To get some practice in C, I'm writing some basic functions for operating on a linked list of ints. I started out with functions that accepted as a "list" a pointer to the head node. Now, I find myself running into more and more occasions when I either need to limit the spec of the function more than I would like, or I need to use a pointer to a pointer to the head node to allow for alteration/removal of the head node in a way that is consistent with the way I alter/remove other nodes.

Is it preferable to have all functions accept a "list" in the same form, as a pointer to a pointer, rather than having some accept just a pointer to the node? Or should I perhaps change the way I think about altering/removing the head node to avoid needing to change the head pointer?

For example, if I write a remove function that removes all instances of the given int, and the head node's value is that int, I see a few obvious choices:

1. I can pass in a pointer to a pointer and move the head pointer to the next node not being removed.

2. I can pass in a pointer and I can move the value of the next node not being removed, say node x, into the head node and remove node x along with any other nodes that hold the value to be removed. This fails in the case that the list consists of only a single node that contains the value, and so I have to limit the spec to exclude this case.

In the case that I pass in a pointer to a pointer for this function, should I now change all other functions to accept a pointer to a pointer?

Are there standards for things like this or is it up to me? (Pretending of course that this code matters in some fashion to someone other than me and would, in that fantasy land, be used by other people without knowledge of the inner workings of the functions, beyond their signatures.)

Answer 1

There are three choices that I can see.

1. Use a "list head" struct that doesn't contain any data, but simply points at "the list" (as pointed out by Jonathan Eunice in a comment, this means you have a conventient place for any extra data you may eventually want to collect and means you no longer need pointers-to-pointers)
2. Use the pointer-to-pointer you have identified
3. Always return the "new" list value and make use of the returned value.

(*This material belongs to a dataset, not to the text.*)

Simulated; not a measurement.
{"formula": "KCrV2O7", "space_group": "P2/c", "property": "effective masses", "method": {"name": "r²SCAN+U without spin–orbit coupling or phonons, as the bare bands' conductivity masses, averaged over each edge's carriers at 300 K", "program": "The DFT code and BoltzTraP2 26.3.1"}, "notes": ["A carrier's mass is the harmonic mean over directions.", "The distance to the next band is the least at one k-point, among the states within 0.1 eV of the edge.", "A density-of-states mass is that of one band with both spins which would hold as many carriers.", "The moments are held in their order, which a real crystal may have lost at 300 K. Another order, even of nearly the same energy, can halve or double a heavy mass.", "Values are capped at 50 mₑ. A heavier mass is only rough, and the interpolation's noise can make it far too light.", "These masses can depend strongly on the U, and with the same U two codes differed by a quarter in one of our tests. Real carriers in such a crystal may hop as small polarons, which are left out.", "Coordinates of k are in the reciprocal axes of the conventional cell.", "The remaining notes are on the crystal's structure and ground state.", "In our tests on oxides, the gap in r²SCAN with a U missed measured ones by 0.5 eV on average, and was about as often too wide as too narrow.", "r²SCAN+U can choose the wrong magnetic order, or give one to a crystal that really has none."], "caution": "Some of these results are doubtful; see the notes after them.", "structure": {"cell": {"a": 8.107, "b": 4.846, "c": 6.859, "beta": 101.44}, "sites": [["K", "2e", 0, 0.3966, 0.25], ["Cr", "2b", 0.5, 0.5, 0], ["V", "4g", 0.3237, 0.0023, 0.1225], ["O", "2f", 0.5, 0.7138, 0.25], ["O", "4g", 0.1424, 0.1302, 0.6195], ["O", "4g", 0.2875, 0.3223, 0.0193], ["O", "4g", 0.3842, 0.1594, 0.3869]], "relaxed_in": "r²SCAN+U (U = 1 eV on Cr and 1 eV on V)", "starting_structure": "a calculated one from the Materials Project"}, "values": {"electron_mass_mₑ": 7.0, "electron_masses_by_direction_mₑ": {"along b": 4.4, "along c": 5.1, "normal to the bc plane": "over 50"}, "electron_density_of_states_mass_mₑ": 6.5, "effective_density_of_conduction_states_at_300_K_per_cm3": 4.1e+20, "conduction_bottom_at": "zone-boundary point k = (0, 0.5, 0)", "distance_to_the_next_conduction_band_of_its_spin_eV": 0.04, "distance_to_the_conduction_bottom_of_the_other_spin_eV": 0.03, "hole_mass_mₑ": 12, "hole_masses_by_direction_mₑ": {"along c": 6.8, "along b": 9.1, "normal to the bc plane": "over 50"}, "hole_density_of_states_mass_mₑ": 14, "effective_density_of_valence_states_at_300_K_per_cm3": 1.4e+21, "valence_top_at": "near k = (0, 0.17, 0)", "distance_to_the_next_valence_band_of_its_spin_eV": 0.0, "distance_to_the_valence_top_of_the_other_spin_eV": 1.1}, "ground_state": {"method": "r²SCAN+U", "program": "dft", "energy_above_hull_meV_per_atom": 2, "magnetic_order": "ferromagnetic", "kind_of_order_is_decided_in_this_method": false}, "notes_on_the_results": {"notes": ["Electrons, whose edge lies at the zone-boundary point k = (0, 0.5, 0): 4.40 mₑ along b, 5.07 along c and 830 normal to the bc plane, with a harmonic mean of 7.05. Their density-of-states mass, that of one band with both spins which would hold as many carriers as all their valleys do, is 6.46 mₑ. At the edge's own wavevector, the next band of its spin lies 0.47 eV higher. Among the states within 0.1 eV of the edge, that vertical distance falls to about 0.04 eV. The other spin's edge lies about 0.03 eV higher.", "Holes, whose edge lies at a point near k = (0, 0.17, 0): 6.80 mₑ along c, 9.06 along b and 540 normal to the bc plane, with a harmonic mean of 11.6. Their density-of-states mass, that of one band with both spins which would hold as many carriers as all their valleys do, is 14.4 mₑ. At the edge's own wavevector, the next band of its spin lies 0.25 eV lower. Among the states within 0.1 eV of the edge, that vertical distance falls to zero. The other spin's edge lies about 1.10 eV lower.", "HSE06 puts the valence top at zone-boundary point k = (0.5, 0.5, −0.5), so the holes' masses may differ from these.", "The gap of these bands, 1.86 eV, is well under HSE06's, 3.10, but HSE06 can overstate the gaps of such compounds, so either may be the nearer.", "The remaining notes are on the crystal's structure and ground state.", "The magnetic order is undecided, since the lowest states are too close to rank with confidence."], "on_the_method": {"known_error": "We have no test on magnets or on bands as narrow as its electrons' and holes', whose masses depend strongly on the functional and the U, and whose real carriers often hop as small polarons."}}, "run_times": {"this_property": ["r²SCAN+U single point with band energies, 7 runs (22 atoms, 192 k-points, spin-polarised): from 17 s (bands at 20 k-points) to 70 s (bands at 320 k-points) on 16 vCPUs (AMD EPYC), summing to 5.2 min.", "BoltzTraP2, band interpolation and Boltzmann transport (22 atoms, 12 bands, 594 irreducible k-points): 26 s on 4 vCPUs (AMD EPYC).", "Together these used 85 vCPU-minutes."]}}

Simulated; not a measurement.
{"formula": "NaBiMoReO8", "space_group": "I-4", "property": "refractive index and optical absorption", "method": {"name": "r²SCAN+U by independent particles, moved to HSE06's gap, without excitons, local fields, phonons or spin–orbit coupling", "program": "dft", "known_error": "In our test on PbTe, whose gap spin–orbit coupling nearly closes, this method falsely made it a solar cell of 28% efficiency."}, "notes": ["Spin–orbit coupling, which is left out, may change the gap and this spectrum.", "The onsets share the error of HSE06's gap. We have no test on such magnets, and in our tests on 44 magnetic insulators of 3d metals HSE06 missed the measured gap by 0.7 eV on average.", "The remaining notes are on the crystal's structure and ground state.", "The ground state's two gaps alone don't show whether spin–orbit coupling has inverted the bands.", "With spin–orbit coupling a gap in r²SCAN+U is usually too narrow, unless the bands are inverted, so it needn't be nearer the real one than the gap without.", "r²SCAN+U can choose the wrong magnetic order, or give one to a crystal that really has none."], "caution": "Some of these results are doubtful; see the notes after them.", "structure": {"cell": {"a": 5.287, "c": 11.505}, "sites": [["Na", "2a", 0, 0, 0], ["Bi", "2c", 0, 0.5, 0.25], ["Mo", "2b", 0, 0, 0.5], ["Re", "2d", 0, 0.5, 0.75], ["O", "8g", 0.147, 0.2381, 0.4141], ["O", "8g", 0.1568, 0.7447, 0.8283]], "relaxed_in": "r²SCAN+U (U = 2.7 eV on Mo)", "starting_structure": "a calculated one from the Open Quantum Materials Database"}, "values": {"refractive_index_at_long_wavelengths": 2.44, "electronic_permittivity": 5.98, "refractive_index_at_589_nm": 1.91, "refractive_index_at_589_nm_by_polarisation": {"across c": 1.78, "along c": 2.36}, "birefringence_at_long_wavelengths": 0.339, "birefringence_at_589_nm": 0.651, "abbe_number": null, "onset_of_direct_absorption_at_1_per_μm_eV": 1.72, "onset_above_band_gap_eV": 0.09, "onset_of_direct_absorption_at_10_per_μm_eV": 1.76, "direct_absorption_at_589_nm_per_μm": 17, "efficiency_of_an_ideal_solar_cell_0.5_μm_thick_by_direct_absorption_percent": 25.8}, "ground_state": {"method": "r²SCAN+U", "program": "dft", "energy_above_hull_meV_per_atom": 75, "magnetic_order": "antiferromagnetic"}, "notes_on_the_results": {"notes": ["Spin–orbit coupling takes much of r²SCAN+U's gap, so this spectrum, which lacks it, may be far from the real one.", "Every transition is moved up by 0.92 eV, which makes the least direct gap 1.72 eV, as in HSE06. The band gap in HSE06 is 1.63 eV, and without phonons nothing is absorbed between the two.", "The transition across r²SCAN+U's least direct gap is weak: its Kane energy 2|p|²/m is 0.12 eV, as a mean over polarisations (0.17 across c and 0.03 along c). No transition at that point up to 3.0 eV higher has a mean Kane energy of 1 eV. But absorption is strong just above that gap, so the transition across the least direct gap doesn't describe the edge.", "Up to 9 eV, the mean ε₂, smoothed by 0.1 eV, has peaks of 6.2 at 1.9 eV, 0.80 at 3.2 eV, 6.5 at 5.9 eV and 6.6 at 8.3 eV.", "Light of 589 nm lies above the direct gap, so the index there is the real part of a complex one, which we haven't tested and which can change fast with the wavelength. The mean index doesn't rise from 656 nm to 486, where it is 2.59 and 2.05, so it has no Abbe number.", "Sunlight (AM1.5G) offers 24.6 mA/cm² above the band gap of 1.63 eV, of which a film 500 nm thick on a mirror, with no reflection at its front, absorbs 21.1 by direct transitions. With only the radiative loss of a perfect absorber with that gap, a film's efficiency would be 25.8%. That is as uncertain as the absorption near the edge.", "The shift exceeds the gap that it corrects, so the strength of the absorption near the edge is uncertain. Where that absorption is strong, the index is uncertain too, even at long wavelengths. In a magnet one shift for all transitions is crude, and those within an ion's own shell, which colour many such crystals, are missing. With Bi, spin–orbit coupling could lower the edge by anything from almost nothing to about 1.2 eV, and no value from this spectrum is corrected for that. If p, d or f levels of Bi and Re form a band edge, spin–orbit coupling mixes them, which can brighten a weak or forbidden transition, though not one that parity forbids.", "The order of its spins splits polarisations that the given structure makes alike, so the spread of the onsets is unsure, and the birefringence may owe something to that order.", "HSE06 can hold up moments and open a false gap in a compound of a 4d or 5d metal that is really a metal, as many ruthenates and molybdates are.", "The remaining notes are on the crystal's structure and ground state.", "Where a spin is spread over several atoms, as here, the gap in r²SCAN+U was mostly from a tenth to nearly all of HSE06's in our tests."]}, "run_times": {"this_property": ["HSE06 single point with band energies (24 atoms, 24 k-points, bands at 5 k-points, spin-polarised): 4.8 min on 16 vCPUs (Intel Xeon).", "r²SCAN+U single point with independent-particle optics (24 atoms, 128 k-points, 64-point k-mesh for the optics, 191 bands, k·p interpolation between the k-points, spin-polarised): 2.4 min on 16 vCPUs (Intel Xeon).", "r²SCAN+U single point with independent-particle optics (24 atoms, 128 k-points, 1 k-point for the optics, 51 empty bands, spin-polarised): 2.2 min on 16 vCPUs (Intel Xeon).", "Together these used 2.5 vCPU-hours."]}}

As an example of the third model:

struct list { int val; struct list *next; } struct list *drop_head(struct list *lst) { struct list *rv = lst->next; free(lst); return rv; } void blah() { struct list *my_list; /* imagine interesting code here */ my_list = drop_head(my_list); /* imagine more interesting code here */ } 

Answer 2

I wrote a similar program for the linked list in C, you need to get pointer to pointers in all functions to make it consistent across all function, because removing and create a new head or tail would require a pointer to pointer. However you can make a enum for the tail and head pointers. example from my code:

enum LIST_PTR { LIST_HEAD =0, LIST_TAIL }; struct node { struct node *NextNode; // Pointer to next node int data; // node data. }; void enqueue(struct node** head, struct node** tail,int data); int dequeue(struct node** head, struct node** tail); int getCount(struct node** head, struct node** tail); int destroyList(struct node** head, struct node** tail); 

then you can declare and use or linked list in following manner

struct node* my_list[2]; my_list[0]=my_list[1]=NULL; getCount(&my_list[LIST_HEAD],&my_list[LIST_TAIL]); 

make sure you assign the pointers to NULL or i am telling you by experience, you will have a seg fault of which you will have no idea!